2017 NHL Draft
Prospect Notes: B-B Armada vs Rimouski Oceanic
Promise on display for Armada in 6-0 rout of Oceanic
Steve Kournianos | 3/8/2017 | New York |
2017 Draft Prospects
LW Joel Teasdale (3/11/99, 5’11/190): Teasdale is a top-line left wing who plays an in-your-face game. His size is far from imposing, but he shows tremendous upper-body strength that wins puck battles, while his leg drive helps him power through opponents as he skates down the wing with speed. Teasdale likes to control the puck and takes direct routes to the net. His feet are constantly moving and there isn’t a loose puck he won’t get dirty for. He skates with a short stride and looks choppy, and while his overall speed is somewhat average, Teasdale moves with a purpose and displays excellent balance. He’ll take a beating in the low slot and uses a wide tripod to maintain a foothold while screening the goalie.

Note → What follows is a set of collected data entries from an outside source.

Task: estimate the DFT (r2SCAN) result for CaLaY4 [C2/m].
Answer: elastic constant (C44) 21.3 GPa, elastic constant (C55) 18.3 GPa, elastic constant (C66) 21.4 GPa, elastic constant (C15) 3.6 GPa, elastic constant (C25) -5.6 GPa and elastic constant (C35) 1.6 GPa

Q: What does DFT (r2SCAN) give for EuHo2S4 [Pnma]?
A: The nearest neighbours (Ho–S) is 2.66 Å and the nearest neighbours (Eu–S) is 3.04 Å.

Q: What does DFT (r2SCAN) give for the 193Ir Mössbauer spectrum of Ac2Ir5B4 [Fmmm]?
A: The mean isomer shift against Ir metal is 0.18 mm/s.

Task: estimate the r²SCAN+U result for MnSnF4 [C2/c].
Answer: distance to the next valence band of its spin 0.20 eV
Calculated properties

SrZn11 in I41/amd, r2SCAN structure by LAK => ρ₀λ product along a (constant mean free path approximation) 23.3 ×10⁻¹⁶ Ω m², c-axis ρ₀λ figure of merit in the constant-mean-free-path approximation 27.5 ×10⁻¹⁶ Ω m², ρλ product (constant mean free path, from the direction-averaged conductivity) 24.5 ×10⁻¹⁶ Ω m²
Y5Ni2Bi in I4/mcm, r²SCAN geometry by GGA-PBEsol => ρ₀λ product along a (constant mean free path approximation) 27.6 ×10⁻¹⁶ Ω m², c-axis ρ₀λ figure of merit in the constant-mean-free-path approximation 25.1 ×10⁻¹⁶ Ω m², ρλ product (constant mean free path, from the direction-averaged conductivity) 26.7 ×10⁻¹⁶ Ω m²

r²SCAN predicts that tetragonal Tl2TeCl4I2 (I4/m) has a hole effective mass (harmonic mean over directions) of 1.264 mₑ, a GH of 6.46 GPa, a VRH-averaged elastic modulus E of 16.75 GPa, an elastic constant C11 of 22.23 GPa and an elastic constant C12 of 5.22 GPa. mTASK gives monoclinic LiNaBi2Te4 (P2/m) (remark: doubtful) a hole effective mass (harmonic mean over directions) of 0.627 mₑ. r²SCAN gives orthorhombic BaCaAg4Ge2S8 (P222) a hole effective mass (harmonic mean over directions) of 0.435 mₑ. SG4 gives monoclinic POF (P21) (under uniaxial strain of +1.2% in the [001] direction) (remark: doubtful) a hole effective mass (harmonic mean over directions) of 1.257 mₑ.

Calculated properties

crystal	method	remark	bond strength (BDE, 0 K) [eV]
gas-phase dissociation Ir(MeCp)(C2H4) → Ir(C2H4) + MeCp	r2SCAN-D4//ωB97X-D3(BJ)	not checked against measurements	3.85
the gas-phase dissociation SnH3Me → SnH2Me + H	PBE0-D3(BJ)//ωB97X-D3(BJ)	not checked against measurements	3.11
gas-phase dissociation InMe(OH)2 → InMe(OH) + OH	B2GP-PLYP-D3(BJ)//ωB97X-D3(BJ)	not checked against measurements	3.71
gas-phase dissociation SiEtF → SiF + C2H5	PBE0-D3(BJ)//ωB97X-D3(BJ)	not checked against measurements	2.91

His puck skills are above average, and he is more of a shooter than a passer.
LHD Antoine Crete-Belzile (8/19/99, 6’0 /188): Crete-Belzile has the potential to be a very good top-four support defender, and we’d like to think the warts he’s showing in relation to puck management have more to do with his age than anything else — he won’t turn 18 for another six months. There are times he looks outstanding — confident, decisive and crisp. Every four or five solid shifts, however, are generally followed by foul up. Crete-Belzile is a smart player from his blueline inward, as he uses quick reflexes and a solid understanding of play development to intercept passes and transition up ice. He wins his 50/50 battles more for his routes, anticipation, body positioning and active stick rather than relying on speed alone. With the puck on his stick, Crete-Belzile can look impressive, but crossing center ice turns into an adventure. He’s far more reliable when he stays within himself, covers the slot like a blanket and disrupts play around the net. Agile and poised in his own end, Crete-Belzile is inconsistent with his gap control but does have a quick first step and good closing speed. He moonlights as a second-unit option on the power play, but don’t expect much in terms of offense, creativity and point production.

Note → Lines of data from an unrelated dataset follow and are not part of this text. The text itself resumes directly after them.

Calculated properties

CoAs2 (P21/c), C on As's site, site 4e at 0.16 0.13 0.83 / r²SCAN with HSE06 band edges / (0/-1) acceptor level above the valence band 0.01 eV / (0/-1) acceptor level below the conduction band 0.27 eV
monoclinic HfO2, Ta atom occupying a Hf lattice site adjacent to a Ba atom occupying a Hf lattice site / DFT (r2SCAN) (remark: the host may rearrange around Ba_Hf–Ta_Hf(+2); a lower state of Ba_Hf–Ta_Hf(+2) may be missing; the host may rearrange around Ba_Hf–Ta_Hf(+1)) / (+2/+1) double donor level above the valence band -0.08 eV
CaMgSi (calcium magnesium silicide) (Pnma), Si-site vacancy / DD-RSH-CAM (remark: further charges may be stable) / (+2/+1) double donor level above the valence band 0.16 eV / (+2/+1) double donor level below the conduction band 0.05 eV / (+1/0) donor level above the valence band 0.19 eV / (+1/0) donor level below the conduction band 0.01 eV
intermetallic OsGa3 (P4_2/mnm), C atom occupying a Ga lattice site, Wyckoff 4c, x = 0, y = 0.5, z = 0 / hybrid DFT (HSE06) / (+1/0) donor level above the valence band 1.14 eV / (+1/0) donor level below the conduction band 0.01 eV
Zn2TaN3 (zinc tantalum nitride) (Cmc2_1), antisite N on the Zn sublattice / r²SCAN with HSE06 band edges / (+3/+1) transition level above the valence band 0.81 eV / (+3/+1) transition level below the conduction band 2.69 eV / (+1/-1) transition level above the valence band 1.71 eV / (+1/-1) transition level below the conduction band 1.78 eV / (-1/-2) double acceptor level above the valence band 2.48 eV / (-1/-2) double acceptor level below the conduction band 1.02 eV
Cu2TiTe3 (C2/m), interstitial Ti / r²SCAN with HSE06 band edges (remark: further charges may be stable) / (+2/+1) double donor level above the valence band 0.12 eV / (+2/+1) double donor level below the conduction band 0.27 eV / (+1/0) donor level above the valence band 0.26 eV / (+1/0) donor level below the conduction band 0.14 eV
CdZn2S3 (cadmium zinc sulfide) (Cc), In atom occupying a Cd lattice site / hybrid DFT (HSE06) (remark: further charges may be stable) / (+1/0) donor level above the valence band 2.79 eV / (+1/0) donor level below the conduction band 0.03 eV
B1 BaSe, H interstitial defect / hybrid DFT (HSE06) / (+1/-1) transition level above the valence band 1.75 eV / (+1/-1) transition level below the conduction band 1.06 eV
ordered Ga0.75Al0.25P (I-42m), Ga-site vacancy, 4d site at (0, 0.5, 0.25) / r²SCAN with HSE06 band edges / (+3/+1) transition level above the valence band 0.47 eV / (+3/+1) transition level below the conduction band 1.82 eV / (+1/-2) transition level above the valence band 1.00 eV / (+1/-2) transition level below the conduction band 1.29 eV / (-2/-3) triple acceptor level above the valence band 1.55 eV / (-2/-3) triple acceptor level below the conduction band 0.74 eV
LiGeBO4 (I-4), Be atom occupying a B lattice site / hybrid DFT (HSE06) / (0/-1) acceptor level above the valence band 1.54 eV / (0/-1) acceptor level below the conduction band 5.25 eV
SnS2 (tin sulfide) (R-3m), O atom occupying a S lattice site, Wyckoff 6c, x = 0, y = 0, z = 0.14 / r²SCAN+rVV10 with HSE06 band edges / (+1/0) donor level above the valence band 0.02 eV / (+1/0) donor level below the conduction band 2.25 eV
BaYCuTe2Se (Cmcm), Mg atom occupying an Y lattice site / hybrid DFT (HSE06) / (0/-1) acceptor level above the valence band 0.03 eV / (0/-1) acceptor level below the conduction band 1.24 eV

LW/C Anthony Poulin (8/26/99, 5’9/185): Sneaky, crafty offensive player with very quick hands and excellent vision. Poulin made several high-end plays in traffic to find open linemates rather than take shots through clogged lanes. He’s a bit of a waterbug — undersized but feisty and relentless. Poulin displayed a hard, accurate shot with a quick release. He plays in a support role and didn’t get many offensive zone starts but looks like a selfless pass-first playmaker capable of producing with an expanded role.
RW Shaun Miller (6/4/99, 5’11/170): Miller is a 200-foot player who skates well and is difficult to knock off the puck. He has escapability and will weave in and around traffic while maintaining control of the puck. Plays and looks a lot bigger than his listed measurements, as he used his upper-body strength and balance to fend off defenders. His straight-line speed is good, but Miller will gain the zone more from patience and lateral movement than simply blowing past people. Miller can stop on a dime and his footwork helps him gain the extra second or two necessary to find an open option.

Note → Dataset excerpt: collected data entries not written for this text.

DFT results

When Ag2MgSnTe4 (I-42m) is calculated with r2SCAN+rVV10, the average volume per atom is 33.1 Å3/atom.
We ran r2SCAN+rVV10 on CuCoCr2Te6 (P3m1) and found that its average volume per atom is 24.5 Å3/atom.
When Ba4MnTi3(BO3)8 (R-3c) is calculated with r2SCAN+rVV10, the average volume per atom is 11.8 Å3/atom.
When NaNiMn12Fe3W6O36 (P1) is calculated with r2SCAN+U, the average volume per atom is 11.9 Å3/atom.
When W2NiCu (I-4m2) is calculated with DFT-r2SCAN, the average volume per atom is 13.6 Å3/atom.
We ran r2SCAN+rVV10 on FePdSnGeS4 (P21) and found that its average volume per atom is 17.6 Å3/atom.
We ran r2SCAN+rVV10 on PtO2(NO2)(NO3) (P21/c) and found that its average volume per atom is 12.1 Å3/atom.
When HgGaAsTe (P3m1) is calculated with DFT-r2SCAN, the average volume per atom is 28.4 Å3/atom.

RW Denis Mikhnin (7/11/99, 5’10/166): Mikhnin is a three-zone skilled forward capable of shouldering top line responsibilities. He is a quick skater with excellent side-to-side maneuverability who can not only skate well, but also create a variety of plays off the rush, such as feathering accurate passes or incorporating trailers and backdoor-cutters. Mikhnin stickhandles with his head up and will walk the line long enough to draw opponents away from quality scoring areas. He is a sturdy player who displays strength and a willingness to battle for pucks in any corner of the ice. An undervalued aspect of his game is that he is responsible in his own zone and drops down into the slot to cover up for roaming teammates. Moreover, his hand-eye coordination and soft hands allow him to settle down or wire bouncing pucks. Always involved and looking to strike, Mikhnin is an opportunist who makes you pay for snoozing.
C Carson MacKinnon (8/21/99, 6’0/154): MacKinnon is a versatile two-way center who can also play the wing. He is a confident, low-maintenance playmaker with very good vision who understands the importance of timing — MacKinnon uses accurate touch or slap passes off the rush, making it difficult to telegraph his intentions. He’s a wiry kid but will play physical and get involved in puck battles, both serving him well on Rimouski’s first penalty killing unit. Playing with poise and eluding pressure are two things he does extremely well, and he can be counted on to move the puck out of his own end and into safety.